The Rise and Fall of Gerry Healy was first published as a series of articles in the paper Workers News, beginning shortly after Healy’s death in 1989. Having spent a couple of years in the Workers Revolutionary Party in the late 1970s, and having been influenced by its politics over a much longer period, I was concerned to find an explanation for the implosion of that organisation in 1985. The conclusion I drew was that the underlying cause of the WRP’s collapse was Healy’s contempt for the basic political principles of Trotskyism.
This, I would argue, was not an entirely stupid conclusion. Reading through the multi-volume Pathfinder collection of Trotsky’s Writings you cannot but be struck by the political intelligence at work there, and by the gulf that separates Trotsky’s method from Healy’s. The best of Trotsky’s writings (his articles on the rise of Nazism in Germany are a case in point) represent a serious attempt to grapple with the complexities of the political situation, in order to reach an objective analysis and outline a practical strategy – a method which contrasts sharply with the subjective fantasy and ultra-left bombast which usually characterised Healy’s approach.
Towards the end of his life, it is true, Trotsky did tend to lose his political grip. The perspectives that inform the Transitional Programme – imminent economic collapse, the redundancy of bourgeois democracy, the threat of fascism as the only alternative to socialism, the expectation that revolutionary conflict was about to break out, and so on – certainly provided the basis for the catastrophism that was a feature of Healy’s political outlook throughout his career. However, as I have argued elsewhere ("The Transitional Programme and the Tasks of Marxists Today", What Next?, No.11, 1998) Trotsky’s false analysis is understandable as a response to the developments he confronted in the 1930s. He was guilty only of mistaking a particularly unstable phase in the development of capitalism for the terminal crisis of the system, and would undoubtedly have reassessed his perspectives had he lived to do so. Healy, on the other hand, continued to parrot these predictions in circumstances where economic expansion, the stability of parliamentary democracy and the distant prospect of revolutionary struggle were self-evident facts.

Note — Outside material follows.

crystal; symmetry; case; method; remark; result
bixbyite In2O3; Ia-3; vacancy of In, charge +1, spin 1, on the In site with 6 O at a mean 2.19 Å, about C1 symmetry, nucleus: O with 3 In at 2.07 to 2.13 Å, 2.98 Å from the atom with the most spin; PBEsol on HSE06 geometries; "a lower, rearranged state exists; the state is in doubt"; "isotropic ¹⁷O hyperfine coupling a -3.86 MHz; axial ¹⁷O hyperfine coupling b (A∥ = a + 2b) -9.38 MHz; quadrupole coupling eQVzz/h of ¹⁷O 3.67 MHz; net spin on the atom (in its Voronoi cell) 0.132 electrons"
gaseous CClBr; -; name: bromochloromethylene; r2SCAN-D4//ωB97X-D3(BJ); -; adiabatic ionization energy 8.73 eV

Having said that, I don’t think that an adequate critique of Healy’s politics is to be found by counterposing Trotskyist orthodoxy to Healy’s combination of infantile leftism and opportunist manoeuvring, as this biographical study does. These days, I would reject much of the Leninist-Trotskyist tradition, which I think serves as an encouragement to sectarianism. As far as political activity in Britain at the present time is concerned, I believe the method of Marx and Engels, with their emphasis on the need for Marxists to participate in existing
working class organisations, has far more relevance than the party-building fetishism that distinguishes the various Trotskyist groupings, rendering them irrelevant, disruptive or both. From that standpoint, I would now look more favourably on the experience of the Healy Group in the 1950s, when it did at least try to work in the the broad labour movement. My criticisms of the Healyites’ political practice in that period would now be from the right. Whereas in The Rise and Fall of Gerry Healy I condemn them for liquidationism, my present view would be that they weren’t liquidationist enough!
The version of The Rise and Fall of Gerry Healy that appears here is an expansion of the original articles from Workers News. The additional material was, however, incorporated many years ago, and if I were to update the biography now I would almost entirely rewrite it. But I have resisted any temptation to do so. Life, to put it bluntly, is too short.